Don Imus left us on 27 December; in the last hours of the last week of the last “teens.” Like a handful of public personalities, there was no indifference about Imus. Personifying the bromide “strong people have strong weaknesses,” Imus’ national identity was bi-polar. From his early radio moments in Southern California to his career breakout in New York, Don Imus was never in the middle. Born into wealth he seemed impervious to it; striking out on his own, moving from one private school to another, disliking them all. Somehow he found his way into the Marines, honorably discharged after serving in the Drum and Bugle Corps at Camp Pendleton. Chasing his first job, Don was hired as a window dresser at an upscale San Bernardino department store…shortly thereafter he was fired for performing strip teases on the store’s female mannequins for sidewalk passers-by (only to have been there!) After joining his brother Fred in an unsuccessful attempt to publish and perform songs, Don was virtually homeless, sleeping in a laundry until hitchhiking to Arizona. In ’66 he enrolled in the Don Martin School of Radio & TV Arts in Los Angeles but promptly thrown out for “being uncooperative.” Ironically shortly thereafter, Imus won a talent contest and from there, drove to KUTY in Palmdale where he convinced the manager to hire him for the morning show, signing on in June 1966. 

He concocted characters like Reverend Billy Sol Hargis and “The Church of the Gooey Death and Discount House of Worship.” The station rocketed to #1 leading to Imus winning the Billboard award for Medium Market Personality of The Year. On to Stockton’s KJOY where he was quickly dismissed; some said for his “Eldridge Clever Look-Alike Contest.” Then, to Sacramento where Imus pranked a local McDonald’s phone order-taker with his call representing a National Guard officer ordering 1200 hamburgers for his soon-to-arrive convoy! The well-meaning and compliant McDonald’s employee feverishly tried to write down “1200 hamburgers, 257 with ketchup and pickles, no wait…make that 259, but add pickles to 78 of them, then, uh, 306 with both ketchup and mustard but add cheese to 47 of them…” I paraphrase, but the call was very much as described, ending in hilarity. 

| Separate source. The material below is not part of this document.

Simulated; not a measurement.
{"formula": "La2Si3O9", "space_group": "C2/m", "property": "electric field gradients and quadrupole couplings", "method": {"name": "r²SCAN", "program": "dft", "known_error": "In our tests on 74 crystals, 83 quadrupole couplings of various elements lay typically 10% from the measured ones, and within 25% four times in five, though small ones can be far off."}, "notes": ["The gradients are for atoms at rest. Vzz is the tensor's principal value of largest size. A coupling is the size of eQVzz/h, for the isotope's tabulated quadrupole moment Q (Stone, IAEA, INDC(NDS)-0833, 2021). A site's number counts its element's sites in the structure's order.", "The remaining notes are on the crystal's structure and ground state.", "The gap in r²SCAN is typically 20 to 30% too narrow, by our tests."], "caution": "Some of these results are doubtful; see the notes after them.", "structure": {"cell": {"a": 16.621, "b": 5.489, "c": 7.393, "beta": 111.34}, "sites": [["La", "4i", 0.1135, 0, 0.7141], ["La", "4i", 0.2102, 0, 0.3296], ["Si", "4g", 0, 0.2367, 0], ["Si", "4i", 0.3314, 0, 0.9566], ["Si", "4i", 0.4316, 0, 0.5732], ["O", "4h", 0, 0.2976, 0.5], ["O", "4i", 0.0222, 0, 0.1703], ["O", "4i", 0.2635, 0, 0.7375], ["O", "4i", 0.2877, 0, 0.1155], ["O", "4i", 0.4761, 0, 0.8238], ["O", "8j", 0.1083, 0.2541, 0.0134], ["O", "8j", 0.1436, 0.2792, 0.4876]], "relaxed_in": "r²SCAN", "starting_structure": "a calculated one from the Materials Project"}, "values": {"sites": {"La1": {"Vzz_1e21_V_per_m2": -18.9, "asymmetry": 0.13, "Vzz_axis": "at 35° to its shortest bond (to O)", "isotope": "139La", "quadrupole_coupling_size_MHz": 94.4, "highest_NQR_line_MHz": 20.2}, "La2": {"Vzz_1e21_V_per_m2": -19.1, "asymmetry": 0.16, "Vzz_axis": "towards a neighbouring O", "isotope": "139La", "quadrupole_coupling_size_MHz": 95.3, "highest_NQR_line_MHz": 20.4}, "Si1": {"Vzz_1e21_V_per_m2": 0.63, "asymmetry": 0.79}, "Si2": {"Vzz_1e21_V_per_m2": -2.68, "asymmetry": 0.8}, "Si3": {"Vzz_1e21_V_per_m2": 3.88, "asymmetry": 0.12}, "O1": {"Vzz_1e21_V_per_m2": 3.65, "asymmetry": 0.2, "isotope": "17O", "quadrupole_coupling_size_MHz": 2.26, "highest_NQR_line_MHz": 0.673}, "O2": {"Vzz_1e21_V_per_m2": 6.59, "asymmetry": 0.65, "isotope": "17O", "quadrupole_coupling_size_MHz": 4.08, "highest_NQR_line_MHz": 1.14}, "O3": {"Vzz_1e21_V_per_m2": 3.5, "asymmetry": 0.58, "isotope": "17O", "quadrupole_coupling_size_MHz": 2.16, "highest_NQR_line_MHz": 0.613}, "O4": {"Vzz_1e21_V_per_m2": 3.1, "asymmetry": 0.13, "isotope": "17O", "quadrupole_coupling_size_MHz": 1.92, "highest_NQR_line_MHz": 0.574}, "O5": {"Vzz_1e21_V_per_m2": -10.7, "asymmetry": 0.39, "isotope": "17O", "quadrupole_coupling_size_MHz": 6.65, "highest_NQR_line_MHz": 1.94}, "O6": {"Vzz_1e21_V_per_m2": 6.59, "asymmetry": 0.45, "isotope": "17O", "quadrupole_coupling_size_MHz": 4.08, "highest_NQR_line_MHz": 1.18}, "O7": {"Vzz_1e21_V_per_m2": 4.48, "asymmetry": 0.52, "isotope": "17O", "quadrupole_coupling_size_MHz": 2.77, "highest_NQR_line_MHz": 0.794}}}, "ground_state": {"method": "r²SCAN", "program": "dft", "energy_above_hull_meV_per_atom": 72, "magnetic_order": "none"}, "notes_on_the_results": {"notes": ["Where the asymmetry is near 1, Vzz's sign and axis say little.", "The remaining notes are on the crystal's structure and ground state.", "The crystal's relaxation began in space group P-1 with 28 atoms in the primitive cell, and ended within 0.03 Å of the higher symmetry of space group C2/m.", "Another structure of this formula, one from the Materials Project in space group P6_3/m, lies 29 meV per atom below the crystal."]}, "run_times": {"this_property": ["r²SCAN single point with electric field gradients (28 atoms, 128 k-points): 18 s on 16 vCPUs (AMD EPYC)."]}}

The big time was only a motion away…to WGAR Cleveland for fifty grand, and an award; this time for Major Market Personality of the Year. Less than three years into his radio career, on December of ’71 WNBC brought Imus to Market #1. Interspersed with some stand-up comedy, Don began to drink heavily and missed a lot of work. Despite intermittent struggles he grew into syndication, started his charity for kids, and sought other important causes. 

There should be little sorrow for his passing because Don lived his life in the fast lane, teetered on all the edges, seized every moment. Imus didn’t know what “moderation” meant or where to find it. Don’s self-esteem seemed unassailable; his abrasiveness was an art form. In 1989 he was inducted into Radio’s Hall of Fame.